I do not understand how to solve this when there is more than one trigonometric ratio. I know that sec is positive in quadrants 1&4 and negative in 2&3. Csc is positive in 1&2 and negative in 3&4
Sec t=square root3 csc t
1. Answer must be in 0<t,2pi
2. Then solve symbolically
TIA!
2 Answers
- Some BodyLv 72 years agoFavorite Answer
sec t = √3 csc t
I recommend rewriting in terms of sine and cosine:
1 / cos t = √3 / sin t
Cross multiply:
sin t = √3 cos t
Divide by cosine:
tan t = √3
Solve:
t = π/3 + kπ
Between 0 and 2π, t = π/3 or 4π/3.
════════════════════
Please answer these from the text on the equation with sec t and csc t.
(a) In which quadrants is csc said to be negative?
(b) In terms of which two functions does the reply recommend rewriting the equation?
(c) What values of t does the reply give between 0 and 2π?

Exercise data >>
════════════════════
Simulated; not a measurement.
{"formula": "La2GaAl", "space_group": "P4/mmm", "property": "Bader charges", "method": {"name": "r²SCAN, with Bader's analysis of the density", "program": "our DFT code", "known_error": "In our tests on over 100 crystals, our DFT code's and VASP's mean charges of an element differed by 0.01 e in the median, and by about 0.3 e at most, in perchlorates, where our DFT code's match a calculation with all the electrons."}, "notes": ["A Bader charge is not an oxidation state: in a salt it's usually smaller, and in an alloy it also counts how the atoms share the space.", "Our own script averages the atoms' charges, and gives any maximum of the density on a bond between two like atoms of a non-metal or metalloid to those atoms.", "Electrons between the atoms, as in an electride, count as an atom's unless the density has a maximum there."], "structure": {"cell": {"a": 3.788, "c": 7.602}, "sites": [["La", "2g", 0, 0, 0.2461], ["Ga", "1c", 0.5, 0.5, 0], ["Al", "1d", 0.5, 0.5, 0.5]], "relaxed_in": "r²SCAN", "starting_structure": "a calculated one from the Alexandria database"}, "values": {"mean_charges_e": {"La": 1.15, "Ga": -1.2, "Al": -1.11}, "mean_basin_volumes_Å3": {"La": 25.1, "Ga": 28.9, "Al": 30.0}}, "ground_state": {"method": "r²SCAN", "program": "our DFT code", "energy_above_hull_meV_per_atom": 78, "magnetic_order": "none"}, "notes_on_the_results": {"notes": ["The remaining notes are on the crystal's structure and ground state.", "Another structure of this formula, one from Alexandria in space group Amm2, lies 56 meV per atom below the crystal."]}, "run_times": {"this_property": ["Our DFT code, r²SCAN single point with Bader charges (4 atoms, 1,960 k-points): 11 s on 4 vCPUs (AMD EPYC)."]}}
════════════════════
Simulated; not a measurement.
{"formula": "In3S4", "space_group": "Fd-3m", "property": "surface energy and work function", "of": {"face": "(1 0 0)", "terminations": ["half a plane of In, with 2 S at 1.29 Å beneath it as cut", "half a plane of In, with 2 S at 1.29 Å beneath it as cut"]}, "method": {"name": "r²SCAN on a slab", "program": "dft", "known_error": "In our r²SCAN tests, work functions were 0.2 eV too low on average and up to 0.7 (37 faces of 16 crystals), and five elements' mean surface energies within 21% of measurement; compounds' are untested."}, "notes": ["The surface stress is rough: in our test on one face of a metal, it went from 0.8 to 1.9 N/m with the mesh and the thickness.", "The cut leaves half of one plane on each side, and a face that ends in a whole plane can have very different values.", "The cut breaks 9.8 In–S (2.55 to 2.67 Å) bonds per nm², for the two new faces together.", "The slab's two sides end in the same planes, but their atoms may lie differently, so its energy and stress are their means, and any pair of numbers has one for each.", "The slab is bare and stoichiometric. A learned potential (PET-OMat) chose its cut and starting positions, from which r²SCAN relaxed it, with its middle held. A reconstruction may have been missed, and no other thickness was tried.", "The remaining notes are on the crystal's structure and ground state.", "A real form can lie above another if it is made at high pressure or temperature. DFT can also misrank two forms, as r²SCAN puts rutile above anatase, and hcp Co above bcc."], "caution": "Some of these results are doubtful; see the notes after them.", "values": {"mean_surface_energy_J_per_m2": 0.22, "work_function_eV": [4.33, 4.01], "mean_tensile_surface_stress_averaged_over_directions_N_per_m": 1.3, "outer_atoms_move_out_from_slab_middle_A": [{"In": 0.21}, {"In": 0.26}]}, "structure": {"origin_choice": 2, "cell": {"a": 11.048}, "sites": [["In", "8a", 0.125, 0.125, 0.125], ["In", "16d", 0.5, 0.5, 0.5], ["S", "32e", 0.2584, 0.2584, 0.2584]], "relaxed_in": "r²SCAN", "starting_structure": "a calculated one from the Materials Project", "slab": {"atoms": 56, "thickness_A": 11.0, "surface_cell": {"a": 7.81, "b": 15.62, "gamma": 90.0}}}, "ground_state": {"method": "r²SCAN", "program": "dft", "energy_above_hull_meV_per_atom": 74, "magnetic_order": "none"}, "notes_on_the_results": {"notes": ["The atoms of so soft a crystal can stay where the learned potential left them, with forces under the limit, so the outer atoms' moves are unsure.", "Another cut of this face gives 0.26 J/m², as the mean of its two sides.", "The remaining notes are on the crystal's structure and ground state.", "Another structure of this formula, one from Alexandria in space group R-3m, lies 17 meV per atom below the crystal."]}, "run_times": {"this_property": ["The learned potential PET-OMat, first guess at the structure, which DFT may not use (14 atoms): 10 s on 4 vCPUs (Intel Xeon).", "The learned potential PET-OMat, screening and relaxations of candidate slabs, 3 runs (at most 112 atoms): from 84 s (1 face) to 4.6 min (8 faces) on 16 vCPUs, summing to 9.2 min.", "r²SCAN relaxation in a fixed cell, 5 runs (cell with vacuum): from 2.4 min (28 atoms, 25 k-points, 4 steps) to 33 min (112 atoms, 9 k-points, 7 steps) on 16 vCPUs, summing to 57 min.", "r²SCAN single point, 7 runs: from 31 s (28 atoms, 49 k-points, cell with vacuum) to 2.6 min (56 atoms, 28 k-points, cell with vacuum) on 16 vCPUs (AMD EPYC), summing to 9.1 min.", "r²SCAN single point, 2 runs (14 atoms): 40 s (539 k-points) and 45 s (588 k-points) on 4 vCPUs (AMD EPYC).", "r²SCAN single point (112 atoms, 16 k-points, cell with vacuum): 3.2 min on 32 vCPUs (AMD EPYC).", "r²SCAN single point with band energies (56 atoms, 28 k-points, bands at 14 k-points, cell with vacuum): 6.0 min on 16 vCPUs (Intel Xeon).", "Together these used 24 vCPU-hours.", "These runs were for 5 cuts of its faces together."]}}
════════════════════
Solution to this task >>
(a) Quadrants 3 and 4.
(b) Sine and cosine.
(c) π/3 or 4π/3.